Posted on 05/03/2005 4:44:15 AM PDT by JBW
"When I was in Alabama 13 years ago, they had no child labor law," wrote labor activist Mary Harris Jones, better known as Mother Jones, in 1908. "In Alabama 13 years ago, women ran four or five looms. Today, I find them running some 24 looms. This is the Democratic south, my friends -- this is a Democratic administration. This is what Mr. Bryan and Mr. Gompers want to uphold."
The "Gompers" that Ms. Jones judged to be insufficiently concerned about the subjugation of labor was Samuel Gompers, the 10-year-old who was taken out of school to become an apprentice shoemaker and then a cigar maker in the sweatshops of New York before becoming the first president of the American Federation of Labor.
"Mr. Bryan" was William Jennings Bryan, the Democrats' three-time candidate for president, in 1896, 1900 and 1908, and a three-time loser. Still, he was skilled at tossing around the anti-capitalist rhetoric, such as on Labor Day in Chicago in 1896 when he famously called for "putting rings in the noses of hogs," referring to how politicians should be treating people like John D. Rockefeller and Andrew Carnegie.

## Exercise instructions
Answer these from the post about Mother Jones, Gompers and Bryan.
1. How many looms did Mother Jones say women in Alabama were running "Today"?
2. Of which organization did Samuel Gompers become the first president?
3. In which three years was William Jennings Bryan a candidate for president?

## Stored data
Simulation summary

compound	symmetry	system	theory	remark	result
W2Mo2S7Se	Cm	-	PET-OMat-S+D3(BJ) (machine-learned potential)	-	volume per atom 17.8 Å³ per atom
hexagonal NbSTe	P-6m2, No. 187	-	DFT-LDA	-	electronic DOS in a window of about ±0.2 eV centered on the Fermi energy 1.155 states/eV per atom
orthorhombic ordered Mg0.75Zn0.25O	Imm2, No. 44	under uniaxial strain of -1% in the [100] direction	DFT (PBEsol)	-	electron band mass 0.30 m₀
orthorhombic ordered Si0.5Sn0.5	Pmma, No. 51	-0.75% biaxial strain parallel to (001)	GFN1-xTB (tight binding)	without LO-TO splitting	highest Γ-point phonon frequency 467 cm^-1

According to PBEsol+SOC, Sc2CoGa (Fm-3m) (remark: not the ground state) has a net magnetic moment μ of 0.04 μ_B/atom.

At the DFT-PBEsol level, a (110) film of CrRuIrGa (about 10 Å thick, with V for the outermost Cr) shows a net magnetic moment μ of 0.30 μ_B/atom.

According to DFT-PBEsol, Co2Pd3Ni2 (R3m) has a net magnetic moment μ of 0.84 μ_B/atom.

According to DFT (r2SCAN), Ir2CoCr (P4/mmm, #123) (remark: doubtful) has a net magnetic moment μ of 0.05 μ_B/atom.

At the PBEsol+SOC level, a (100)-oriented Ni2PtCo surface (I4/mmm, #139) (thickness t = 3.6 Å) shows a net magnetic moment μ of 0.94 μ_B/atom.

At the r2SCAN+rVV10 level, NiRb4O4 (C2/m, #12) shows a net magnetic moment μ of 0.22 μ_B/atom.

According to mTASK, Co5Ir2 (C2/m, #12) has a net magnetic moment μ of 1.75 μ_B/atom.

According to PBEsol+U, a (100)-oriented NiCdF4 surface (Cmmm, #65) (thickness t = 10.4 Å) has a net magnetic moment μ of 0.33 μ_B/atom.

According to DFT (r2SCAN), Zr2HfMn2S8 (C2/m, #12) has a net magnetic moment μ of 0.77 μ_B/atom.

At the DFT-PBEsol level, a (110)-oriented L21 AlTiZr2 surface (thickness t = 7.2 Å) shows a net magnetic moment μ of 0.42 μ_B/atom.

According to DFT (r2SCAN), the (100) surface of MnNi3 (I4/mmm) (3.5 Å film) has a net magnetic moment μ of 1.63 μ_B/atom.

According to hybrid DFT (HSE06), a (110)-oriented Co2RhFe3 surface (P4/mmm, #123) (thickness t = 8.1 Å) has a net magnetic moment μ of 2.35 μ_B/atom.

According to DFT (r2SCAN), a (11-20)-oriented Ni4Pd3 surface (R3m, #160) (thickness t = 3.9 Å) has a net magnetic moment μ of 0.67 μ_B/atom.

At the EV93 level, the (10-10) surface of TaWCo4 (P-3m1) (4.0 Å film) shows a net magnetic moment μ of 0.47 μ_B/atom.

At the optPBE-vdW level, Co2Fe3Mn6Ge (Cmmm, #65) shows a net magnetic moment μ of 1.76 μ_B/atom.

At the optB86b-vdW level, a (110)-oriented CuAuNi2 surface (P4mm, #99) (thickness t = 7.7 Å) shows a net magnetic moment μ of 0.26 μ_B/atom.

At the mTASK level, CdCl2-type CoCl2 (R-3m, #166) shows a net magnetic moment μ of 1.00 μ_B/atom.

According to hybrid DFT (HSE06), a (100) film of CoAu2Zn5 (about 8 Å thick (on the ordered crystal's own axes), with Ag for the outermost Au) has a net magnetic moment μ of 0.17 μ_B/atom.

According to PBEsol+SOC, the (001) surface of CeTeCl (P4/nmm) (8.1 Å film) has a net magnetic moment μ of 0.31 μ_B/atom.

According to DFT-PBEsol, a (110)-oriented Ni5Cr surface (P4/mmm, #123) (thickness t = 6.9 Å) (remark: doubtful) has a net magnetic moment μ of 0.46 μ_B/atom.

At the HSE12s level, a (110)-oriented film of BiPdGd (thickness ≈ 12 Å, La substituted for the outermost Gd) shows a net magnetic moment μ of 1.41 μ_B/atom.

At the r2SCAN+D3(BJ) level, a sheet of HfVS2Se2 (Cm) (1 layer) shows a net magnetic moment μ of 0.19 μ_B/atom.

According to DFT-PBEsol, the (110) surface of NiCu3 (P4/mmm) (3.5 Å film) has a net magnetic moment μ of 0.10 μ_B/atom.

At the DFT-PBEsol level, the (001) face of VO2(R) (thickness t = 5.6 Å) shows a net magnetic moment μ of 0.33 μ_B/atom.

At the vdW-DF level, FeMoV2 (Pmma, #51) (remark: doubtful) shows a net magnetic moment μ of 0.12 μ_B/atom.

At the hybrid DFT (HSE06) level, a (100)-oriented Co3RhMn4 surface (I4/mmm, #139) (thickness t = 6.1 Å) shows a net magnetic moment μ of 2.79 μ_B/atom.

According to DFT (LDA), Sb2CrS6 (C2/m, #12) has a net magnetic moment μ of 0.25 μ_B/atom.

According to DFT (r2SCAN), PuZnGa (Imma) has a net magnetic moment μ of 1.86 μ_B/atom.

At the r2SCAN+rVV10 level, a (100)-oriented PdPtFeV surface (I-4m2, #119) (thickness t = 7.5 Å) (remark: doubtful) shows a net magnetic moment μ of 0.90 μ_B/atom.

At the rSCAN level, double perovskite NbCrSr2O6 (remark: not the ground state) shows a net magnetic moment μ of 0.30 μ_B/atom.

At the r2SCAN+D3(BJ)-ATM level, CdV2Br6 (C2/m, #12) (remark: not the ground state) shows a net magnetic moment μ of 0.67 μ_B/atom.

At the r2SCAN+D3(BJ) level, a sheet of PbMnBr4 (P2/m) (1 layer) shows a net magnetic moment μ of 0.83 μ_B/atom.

## Written response
1. Some 24 looms.
2. The American Federation of Labor.
3. 1896, 1900 and 1908.